Behavioural economics

Behavioural economics

The term explores the connection between psychology and the ways in which individuals and institutions make economic decisions.

It combines psychology and economics to understand why people make irrational decisions and why their behaviour doesn’t always align with economic predictions.

In a perfect scenario, people would consistently make choices that give them the most benefit and satisfaction. In economics, rational choice theory suggests that when faced with options in limited conditions, individuals would pick the one that maximises their personal satisfaction.

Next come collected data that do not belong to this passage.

Relaxed structures from a DFT study of CHCCC adsorbed on Ru(0001)

They can include metastable forms and reference structures, such as a clean host or a free molecule. Learned potentials proposed many of the starting structures, and made any amorphous part.

A slab (C4HRu64), relaxed in rev-vdW-DF2 with the first 32 atoms held:
69
Lattice="10.8425 0 0 -5.4212 9.3898 0 0 0 22.5" pbc="T T F"
Ru 0 1.565 6
Ru 2.711 1.565 6
Ru 5.421 1.565 6
Ru 8.132 1.565 6
Ru -1.355 3.912 6
Ru 1.355 3.912 6
Ru 4.066 3.912 6
Ru 6.777 3.912 6
Ru -2.711 6.26 6
Ru 0 6.26 6
Ru 2.711 6.26 6
Ru 5.421 6.26 6
Ru -4.066 8.607 6
Ru -1.355 8.607 6
Ru 1.355 8.607 6
Ru 4.066 8.607 6
Ru 1.355 0.783 8.138
Ru 4.066 0.783 8.138
Ru 6.777 0.783 8.138
Ru 9.487 0.783 8.138
Ru 0 3.13 8.138
Ru 2.711 3.13 8.138
Ru 5.421 3.13 8.138
Ru 8.132 3.13 8.138
Ru -1.355 5.477 8.138
Ru 1.355 5.477 8.138
Ru 4.066 5.477 8.138
Ru 6.777 5.477 8.138
Ru -2.711 7.825 8.138
Ru 0 7.825 8.138
Ru 2.711 7.825 8.138
Ru 5.421 7.825 8.138
Ru 4.072 3.902 10.241
Ru 0.002 6.259 10.25
Ru 0.005 1.559 10.271
Ru 2.719 1.56 10.274
Ru 5.429 1.56 10.272
Ru 8.14 1.56 10.267
Ru -1.353 3.918 10.265
Ru 1.364 3.902 10.268
Ru 6.778 3.909 10.263
Ru 2.719 6.249 10.266
Ru -2.704 6.257 10.271
Ru 5.418 6.253 10.281
Ru -4.062 8.615 10.28
Ru -1.349 8.598 10.276
Ru 1.35 8.615 10.276
Ru 4.078 8.608 10.257
Ru 1.366 0.813 12.332
Ru 4.077 0.782 12.332
Ru 6.78 0.807 12.332
Ru 9.489 0.798 12.326
Ru 0.003 3.1 12.323
Ru 2.716 3.122 12.322
Ru 5.418 3.146 12.323
Ru 8.131 3.138 12.327
Ru 6.795 5.464 12.327
Ru -2.746 7.85 12.328
Ru 5.449 7.839 12.332
Ru -1.441 5.438 12.412
Ru 1.362 5.435 12.394
Ru 4.119 5.504 12.405
Ru -0.009 7.901 12.417
Ru 2.749 7.877 12.383
C -0.227 6.233 13.72
C 2.304 6.562 14.011
C 3.672 6.662 14.072
C 0.956 6.655 14.2
H 4.246 6.989 14.944

A slab (C4HRu64), relaxed in rev-vdW-DF2 with the first 32 atoms held:
69
Lattice="10.8425 0 0 -5.4212 9.3898 0 0 0 22.5" pbc="T T F"
Ru 0 1.565 6
Ru 2.711 1.565 6
Ru 5.421 1.565 6
Ru 8.132 1.565 6
Ru -1.355 3.912 6
Ru 1.355 3.912 6
Ru 4.066 3.912 6
Ru 6.777 3.912 6
Ru -2.711 6.26 6
Ru 0 6.26 6
Ru 2.711 6.26 6
Ru 5.421 6.26 6
Ru -4.066 8.607 6
Ru -1.355 8.607 6
Ru 1.355 8.607 6
Ru 4.066 8.607 6
Ru 1.355 0.783 8.138
Ru 4.066 0.783 8.138
Ru 6.777 0.783 8.138
Ru 9.487 0.783 8.138
Ru 0 3.13 8.138
Ru 2.711 3.13 8.138
Ru 5.421 3.13 8.138
Ru 8.132 3.13 8.138
Ru -1.355 5.477 8.138
Ru 1.355 5.477 8.138
Ru 4.066 5.477 8.138
Ru 6.777 5.477 8.138
Ru -2.711 7.825 8.138
Ru 0 7.825 8.138
Ru 2.711 7.825 8.138
Ru 5.421 7.825 8.138
Ru 8.133 1.564 10.25
Ru -4.054 8.607 10.241
Ru 0.013 1.562 10.268
Ru 2.719 1.56 10.274
Ru 5.432 1.564 10.276
Ru -1.359 3.908 10.265
Ru 1.363 3.911 10.271
Ru 4.061 3.906 10.28
Ru 6.782 3.908 10.271
Ru 2.716 6.249 10.257
Ru -2.707 6.261 10.263
Ru 0.008 6.255 10.267
Ru 5.425 6.266 10.281
Ru -1.347 8.604 10.272
Ru 1.346 8.608 10.276
Ru 4.079 8.605 10.266
Ru 1.365 0.782 12.322
Ru 4.071 0.773 12.332
Ru 0.027 3.143 12.323
Ru 2.69 3.106 12.332
Ru 5.382 3.148 12.328
Ru 4.068 5.447 12.332
Ru -1.363 5.474 12.326
Ru 1.343 5.468 12.326
Ru 6.797 5.468 12.327
Ru -2.726 7.82 12.323
Ru -0.019 7.81 12.332
Ru 6.706 0.752 12.418
Ru 9.527 0.799 12.394
Ru 8.124 3.225 12.413
Ru 2.685 7.766 12.384
Ru 5.425 7.767 12.406
C 8.043 1.775 13.718
C 3.599 8.809 14.011
C 4.198 7.574 14.073
C 8.264 0.539 14.199
H 4.203 6.914 14.945

A slab (C4HRu64), relaxed in rev-vdW-DF2 with the first 32 atoms held:
69
Lattice="10.8425 0 0 -5.4212 9.3898 0 0 0 22.5" pbc="T T F"
Ru 0 1.565 6
Ru 2.711 1.565 6
Ru 5.421 1.565 6
Ru 8.132 1.565 6
Ru -1.355 3.912 6
Ru 1.355 3.912 6
Ru 4.066 3.912 6
Ru 6.777 3.912 6
Ru -2.711 6.26 6
Ru 0 6.26 6
Ru 2.711 6.26 6
Ru 5.421 6.26 6
Ru -4.066 8.607 6
Ru -1.355 8.607 6
Ru 1.355 8.607 6
Ru 4.066 8.607 6
Ru 1.355 0.783 8.138
Ru 4.066 0.783 8.138
Ru 6.777 0.783 8.138
Ru 9.487 0.783 8.138
Ru 0 3.13 8.138
Ru 2.711 3.13 8.138
Ru 5.421 3.13 8.138
Ru 8.132 3.13 8.138
Ru -1.355 5.477 8.138
Ru 1.355 5.477 8.138
Ru 4.066 5.477 8.138
Ru 6.777 5.477 8.138
Ru -2.711 7.825 8.138
Ru 0 7.825 8.138
Ru 2.711 7.825 8.138
Ru 5.421 7.825 8.138
Ru 0.004 6.239 10.241
Ru 0.007 1.561 10.274
Ru 2.703 1.562 10.262
Ru 5.438 1.561 10.252
Ru 8.137 1.568 10.262
Ru -1.353 3.909 10.275
Ru 1.361 3.911 10.261
Ru 4.064 3.904 10.264
Ru 6.798 3.909 10.251
Ru -2.706 6.264 10.274
Ru 2.706 6.257 10.278
Ru 5.422 6.254 10.268
Ru -4.052 8.609 10.274
Ru -1.35 8.586 10.254
Ru 1.358 8.608 10.283
Ru 4.067 8.611 10.27
Ru 1.339 0.783 12.332
Ru 9.477 0.787 12.329
Ru 0.003 3.134 12.327
Ru 8.151 3.145 12.324
Ru -1.361 5.473 12.323
Ru 1.344 5.495 12.321
Ru 4.063 5.516 12.335
Ru 6.788 5.489 12.321
Ru -2.743 7.817 12.337
Ru 2.748 7.823 12.334
Ru 5.425 7.834 12.322
Ru 4.054 0.769 12.382
Ru 6.795 0.779 12.431
Ru 2.709 3.14 12.413
Ru 5.41 3.231 12.389
Ru 0.025 7.77 12.408
C 0.02 9.104 13.83
C 4.622 2.167 14.011
C 3.951 3.361 14.086
C 5.335 1.006 14.165
H 3.916 4.034 14.947

A slab (C4HRu64), relaxed in rev-vdW-DF2 with the first 32 atoms held:
69
Lattice="10.8425 0 0 -5.4212 9.3898 0 0 0 22.5" pbc="T T F"
Ru 0 1.565 6
Ru 2.711 1.565 6
Ru 5.421 1.565 6
Ru 8.132 1.565 6
Ru -1.355 3.912 6
Ru 1.355 3.912 6
Ru 4.066 3.912 6
Ru 6.777 3.912 6
Ru -2.711 6.26 6
Ru 0 6.26 6
Ru 2.711 6.26 6
Ru 5.421 6.26 6
Ru -4.066 8.607 6
Ru -1.355 8.607 6
Ru 1.355 8.607 6
Ru 4.066 8.607 6
Ru 1.355 0.783 8.138
Ru 4.066 0.783 8.138
Ru 6.777 0.783 8.138
Ru 9.487 0.783 8.138
Ru 0 3.13 8.138
Ru 2.711 3.13 8.138
Ru 5.421 3.13 8.138
Ru 8.132 3.13 8.138
Ru -1.355 5.477 8.138
Ru 1.355 5.477 8.138
Ru 4.066 5.477 8.138
Ru 6.777 5.477 8.138
Ru -2.711 7.825 8.138
Ru 0 7.825 8.138
Ru 2.711 7.825 8.138
Ru 5.421 7.825 8.138
Ru 8.139 1.52 10.221
Ru -0.005 1.557 10.28
Ru 2.718 1.561 10.268
Ru 5.438 1.555 10.28
Ru -1.337 3.919 10.251
Ru 1.365 3.913 10.268
Ru 4.067 3.915 10.271
Ru 6.766 3.92 10.252
Ru -2.705 6.248 10.276
Ru 2.718 6.245 10.276
Ru 0.009 6.256 10.258
Ru 5.424 6.251 10.257
Ru -4.061 8.601 10.274
Ru -1.347 8.6 10.275
Ru 1.358 8.612 10.274
Ru 4.07 8.612 10.277
Ru 1.345 0.786 12.333
Ru 4.08 0.785 12.332
Ru 0.064 3.149 12.325
Ru 2.71 3.12 12.33
Ru 5.366 3.143 12.327
Ru 8.133 3.165 12.285
Ru 1.35 5.474 12.326
Ru 4.079 5.478 12.33
Ru 0.01 7.842 12.334
Ru 2.713 7.778 12.332
Ru 5.414 7.841 12.331
Ru -2.706 7.858 12.334
Ru 6.719 0.736 12.426
Ru 9.55 0.737 12.423
Ru -1.375 5.488 12.415
Ru 6.801 5.489 12.412
C 8.14 1.531 13.672
C -2.718 5.395 14.128
C 8.141 4.028 14.256
C 8.146 2.713 14.37
H -2.718 6.094 14.969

This theory believes that people, considering their preferences and limitations, can make rational choices by carefully considering the pros and cons of each option. The idea is that the decision made will be the best one for the individual. It assumes that a rational person remains unaffected by emotions and external factors, having self-control and knowing what’s best for themselves. However, behavioural economics suggests that humans are not always rational and struggle to make good decisions.

Due to their emotional nature and susceptibility to distractions, people often make decisions that go against their self-interest. For instance, based on rational choice theory, if Arnold aims to lose weight and has information about the calorie content of different foods, he should ideally choose only low-calorie food products.

According to behavioural economics, Arnold may struggle to stick to his goal of eating healthy and losing weight due to cognitive biases, emotions, and social influences. For instance, if a TV commercial promotes an enticing deal on ice cream and presents seemingly valid statistics about daily calorie needs, Arnold might be tempted to give in and abandon his weight loss plan, revealing a lack of self-control.